The Art of Business Networking: Forging Influential Contacts

On airplanes, the luck of the draw determines who sits next to you. Whether you’re on a plane or train, or in a cafe or waiting room, these people can be an important captive audience.

Networking allows you to see potential in any social situation. Putting on your best face pays off – you never know where you’ll meet a business contact.

Local chambers of commerce and industry organizations have provided many business introductions. They are a good place to start for small business. According to Dave Owens, educational programs director of the Greater Cincinnati Chamber of Commerce, networking is the No. 1 reason cited by small businesses to join local chambers.

Chamber successes
Mary Bonparger, executive vice president of the Greater Des Moines Partnership, notes several small business owners who succeed at chamber events.

After monthly breakfasts to induct new members, Bonparger often notices groups of people breaking off to meet one-on-one, making deals. And at another popular chamber event, small business owners mingle with purchasing decision-makers of larger companies, allowing them to get a foot in the door.

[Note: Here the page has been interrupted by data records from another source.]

Relaxed surfaces of VZr2Al3 (P4/mmm)

Miller indices refer to the conventional cell with roughly a = 3.0 Å, c = 11.5 Å. A slab's termination, or an adsorbate's site, needn't be the most stable one. Unless it was free, the lattice is the bulk crystal's, which may come from another functional.

A (110) slab (36 Al, 12 V and 24 Zr atoms), relaxed in r2SCAN:
72
Lattice="4.2741 0 0 0 23.3105 0 0 0 25.6852" pbc="T T F"
Zr 0 3.76 7.446
Zr 0 7.895 7.446
Zr 0 15.415 7.446
Zr 0 19.551 7.446
Al 2.137 1.73 7.593
Al 2.137 5.828 7.555
Al 2.137 9.925 7.593
Al 2.137 13.386 7.593
Al 2.137 17.483 7.555
Al 2.137 21.58 7.593
V 0 0 7.745
V 0 11.655 7.745
V 2.137 0 9.632
Al 0 1.799 9.605
Al 0 5.828 9.56
Al 0 9.856 9.605
V 2.137 11.655 9.632
Al 0 13.454 9.605
Al 0 17.483 9.56
Al 0 21.512 9.605
Zr 2.137 3.779 9.661
Zr 2.137 7.876 9.661
Zr 2.137 15.435 9.661
Zr 2.137 19.531 9.661
V 0 0 11.558
V 0 11.655 11.558
Al 2.137 1.615 11.825
Zr 0 3.739 11.793
Al 2.137 5.828 11.793
Zr 0 7.916 11.793
Al 2.137 10.04 11.825
Al 2.137 13.27 11.825
Zr 0 15.394 11.793
Al 2.137 17.483 11.793
Zr 0 19.572 11.793
Al 2.137 21.696 11.825
Al 0 1.615 13.861
Zr 2.137 3.739 13.892
Al 0 5.828 13.893
Zr 2.137 7.916 13.892
Al 0 10.04 13.861
Al 0 13.27 13.861
Zr 2.137 15.394 13.892
Al 0 17.483 13.893
Zr 2.137 19.572 13.892
Al 0 21.696 13.861
V 2.137 0 14.127
V 2.137 11.655 14.127
Zr 0 3.779 16.024
Zr 0 7.876 16.024
Zr 0 15.435 16.024
Zr 0 19.531 16.024
V 0 0 16.053
Al 2.137 1.799 16.08
Al 2.137 5.828 16.125
Al 2.137 9.856 16.08
V 0 11.655 16.053
Al 2.137 13.454 16.08
Al 2.137 17.483 16.125
Al 2.137 21.512 16.08
V 2.137 0 17.94
V 2.137 11.655 17.94
Al 0 1.73 18.092
Al 0 5.828 18.13
Al 0 9.925 18.092
Al 0 13.386 18.092
Al 0 17.483 18.13
Al 0 21.58 18.092
Zr 2.137 3.76 18.239
Zr 2.137 7.895 18.239
Zr 2.137 15.415 18.239
Zr 2.137 19.551 18.239

A (103) slab (30 Al, 10 V and 20 Zr atoms), relaxed in r2SCAN:
60
Lattice="6.0445 0 0 0 14.7665 0 0 0 24.9018" pbc="T T F"
Al 1.511 8.675 7.492
Al 4.533 8.675 7.492
Al 1.511 13.35 7.522
Al 4.533 13.35 7.522
Zr 0 1.201 7.642
Zr 3.022 1.201 7.642
V 0 11.041 7.687
V 3.022 11.041 7.687
Zr 0 6.269 7.815
Zr 3.022 6.269 7.815
Al 1.511 3.708 7.882
Al 4.533 3.708 7.882
V 0 9.424 9.658
V 3.022 9.424 9.658
Al 1.511 11.634 9.833
Al 4.533 11.634 9.833
Zr 0 14.159 9.991
Zr 3.022 14.159 9.991
Al 1.511 1.991 10.073
Al 4.533 1.991 10.073
Al 1.511 7.228 10.144
Al 4.533 7.228 10.144
Zr 0 4.595 10.369
Zr 3.022 4.595 10.369
Al 1.511 9.585 11.935
Al 4.533 9.585 11.935
Zr 0 12.159 12.304
Zr 3.022 12.159 12.304
V 0 7.344 12.451
V 3.022 7.344 12.451
Al 1.511 14.727 12.451
Al 4.533 14.727 12.451
Zr 0 2.529 12.597
Zr 3.022 2.529 12.597
Al 1.511 5.102 12.967
Al 4.533 5.102 12.967
Zr 0 10.093 14.533
Zr 3.022 10.093 14.533
Al 1.511 7.46 14.758
Al 4.533 7.46 14.758
Al 1.511 12.697 14.829
Al 4.533 12.697 14.829
Zr 0 0.528 14.911
Zr 3.022 0.528 14.911
Al 1.511 3.054 15.069
Al 4.533 3.054 15.069
V 0 5.263 15.244
V 3.022 5.263 15.244
Al 1.511 10.98 17.02
Al 4.533 10.98 17.02
Zr 0 8.418 17.087
Zr 3.022 8.418 17.087
V 0 3.646 17.215
V 3.022 3.646 17.215
Zr 0 13.487 17.26
Zr 3.022 13.487 17.26
Al 1.511 1.337 17.38
Al 4.533 1.337 17.38
Al 1.511 6.012 17.41
Al 4.533 6.012 17.41

A (102) slab (30 Al, 10 V and 20 Zr atoms), relaxed in r2SCAN with the first 22 atoms held:
60
Lattice="6.0445 0 0 3.0222 13.1294 0 0 0 27.8324" pbc="T T F"
Al 4.533 8.332 11.702
Al 7.556 8.332 11.702
V 3.022 6.173 12.284
V 6.044 6.173 12.284
Al 1.511 4.013 12.866
Al 4.533 4.013 12.866
Zr 3.022 1.472 13.25
Zr 6.044 1.472 13.25
Al 4.533 12.042 13.625
Al 7.556 12.042 13.625
Zr 3.022 9.482 14
Zr 6.044 9.482 14
Al 4.533 6.941 14.384
Al 7.556 6.941 14.384
V 3.022 4.781 14.967
V 6.044 4.781 14.967
Al 1.511 2.621 15.549
Al 4.533 2.621 15.549
Zr 3.022 0.08 15.933
Zr 6.044 0.08 15.933
Al 4.533 10.65 16.308
Al 7.556 10.65 16.308
Al 4.533 6.668 7.657
Al 7.556 6.668 7.657
Zr 3.022 4.295 7.908
Zr 6.044 4.295 7.908
Al 1.511 1.635 8.263
Al 4.533 1.635 8.263
Zr 3.022 12.285 8.667
Zr 6.044 12.285 8.667
Al 4.533 9.675 8.972
Al 7.556 9.675 8.972
V 3.022 7.529 9.646
V 6.044 7.529 9.646
Al 1.511 5.346 10.182
Al 4.533 5.346 10.182
Zr 3.022 2.833 10.574
Zr 6.044 2.833 10.574
Al 1.511 0.28 10.93
Al 4.533 0.28 10.93
Zr 3.022 10.848 11.304
Zr 6.044 10.848 11.304
Zr 3.022 8.101 16.649
Zr 6.044 8.101 16.649
Al 1.511 5.569 17.117
Al 4.533 5.569 17.117
V 3.022 3.402 17.771
V 6.044 3.402 17.771
Al 1.511 1.203 18.076
Al 4.533 1.203 18.076
Zr 3.022 11.85 18.626
Zr 6.044 11.85 18.626
Al 4.533 9.377 18.907
Al 7.556 9.377 18.907
Zr 3.022 6.816 19.343
Zr 6.044 6.816 19.343
Al 1.511 4.44 19.839
Al 4.533 4.44 19.839
V 3.022 2.143 20.005
V 6.044 2.143 20.005

A (111) slab (36 Al, 12 V and 24 Zr atoms, net moment 1.6 μB), relaxed in r2SCAN:
72
Lattice="8.5481 0 0 -2.137 11.8496 0 0 0 27.612" pbc="T T F"
V 0.007 11.291 7.861
Al 0.11 1.249 7.966
Al 4.17 1.247 7.961
Zr 6.426 3.35 8.143
Zr 2.135 3.381 8.135
Al 0.001 5.379 8.624
Al 4.284 5.348 8.651
Zr 2.203 7.403 8.866
Zr 6.354 7.424 8.866
Al 4.274 9.516 9.334
Al 0.014 9.183 9.357
V -1.958 11.015 9.617
V 1.969 11.029 9.639
Al 6.423 0.775 9.73
Al 2.133 1.046 9.911
Zr -0.056 2.923 10.286
Zr 4.343 2.894 10.277
Al 2.163 4.99 10.577
Al 6.397 5.001 10.596
Zr 4.281 7.073 11.048
Zr 0.002 6.983 11.067
Al 2.125 9.029 11.396
Al 6.429 9.045 11.395
V 0.011 10.742 11.545
V 4.267 10.735 11.709
Al 0.027 0.473 11.992
Al 4.25 0.487 12.016
Zr 6.414 2.469 12.386
Zr 2.139 2.568 12.385
Al 4.302 4.583 12.732
Al -0.024 4.576 12.785
Zr 2.152 6.621 13.144
Zr 6.4 6.649 13.152
Al 0.006 8.726 13.444
Al 4.27 8.707 13.564
V 2.137 10.308 13.806
V 6.411 10.308 13.806
Al 2.141 0.06 14.048
Al 6.406 0.04 14.168
Zr 0.011 2.117 14.46
Zr 4.259 2.145 14.468
Al 6.435 4.19 14.827
Al 2.11 4.183 14.88
Zr 4.273 6.199 15.227
Zr -0.003 6.297 15.226
Al 2.162 8.28 15.596
Al 6.384 8.293 15.62
V 0.007 9.881 15.903
V 4.263 9.874 16.067
Al 2.149 11.587 16.216
Al 6.393 11.571 16.217
Zr 6.409 1.783 16.545
Zr 2.13 1.693 16.564
Al 0.014 3.765 17.016
Al 4.248 3.776 17.035
Zr 6.467 5.844 17.326
Zr 2.068 5.872 17.335
Al 4.278 7.721 17.701
Al -0.012 7.991 17.881
V 2.305 9.587 17.973
V 6.232 9.601 17.995
Al 0.001 11.1 18.278
Al 4.26 11.433 18.255
Zr 0.057 1.342 18.746
Zr 4.208 1.363 18.746
Al 2.127 3.419 18.961
Al 6.41 3.387 18.988
Zr -0.015 5.416 19.469
Zr 4.276 5.385 19.477
Al 6.301 7.518 19.646
Al 2.241 7.519 19.651
V 4.267 9.325 19.751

Ande Weinstein, director of operations and principal at Tin Box Studio, a graphic design firm in Cincinnati, has used his local chamber events to his advantage.

“Chambers have helped a lot of people make a lot of contacts, though not necessarily resulted in business,” he says.

Weinstein recommends getting involved more than just being a member. “Positive results don’t come from attending events, but from becoming a volunteer and doing something with the chamber,” says Weinstein. “People learn how you work, how well you interact with others, how well you actually do your job. That’s when business can get done.”

Going beyond organized networking organizations, even everyday events and social situations can bring about influential contacts. For Andrea Learned, creative director and co-founder of Reach Women, a marketing consulting firm that focuses on reaching women consumers, her job depends on networking. She finds that networking can occur unexpectedly – even at the grocery store or health club.

“It’s much more informal than people think,” she says. “Be relaxed, make friends, and be really psyched about what you do.”

Making contact
Although there is no strictly defined strategy to networking, keep the following ideas in mind to improve idea exchanges.

  • Organize your efforts. Examine the possible ways to meet people including associations, personal databases, industry events, trade shows, business clubs, Internet communities and social gatherings. Try them all to find your most successful venue.
  • Zero in on your prospects and determine where you’ll find them. Where do they live? What activities do they enjoy? Do they frequent particular events, performances or recreational facilities? Network in places and at events where your target market goes – not where your peers or buddies go.
  • Get involved in business organizations. Get to know people, and tell them about what you do. Volunteer for committees, attend conferences, and increase opportunities that might spin off from the formal sessions.
  • Focus on a few people at each event. Get to know them well enough, so that either of you might suggest a future meeting before the event ends. Master the art of small talk. Prepare topics in your mind – current events, sports, vacation plans. Ask open-ended questions, and remember that having a good conversation depends on being an active, courteous listener. When attending an event, don’t spread yourself thinly. Recognize that quality beats quantity, and there’s more to networking than meeting hundreds of people.
  • “Don’t think of it as selling yourself,” Learned says. Networking is not a sales call. Instead, look at it as a learning opportunity. Since most successful businesses grow by referral, be the person who does the referring. The fastest way to get referrals is to give them.
  • “Don’t expect a direct hit from one contact,” Learned adds. In fact, referrals are rarely direct. More often, the actual referral comes second- or third-hand. The wider your network, the more people you have working for you in your marketplace.
  • Do something constructive with the names and information you’ve gathered. Stay in touch with the most meaningful contacts. Whether you do business with them or not, a contact is valuable. Not only should you refer others to your contact, you also should maintain the contact. Referrals, introductions and contacts that simply come by chance are like gifts. Thank anyone who helps you network.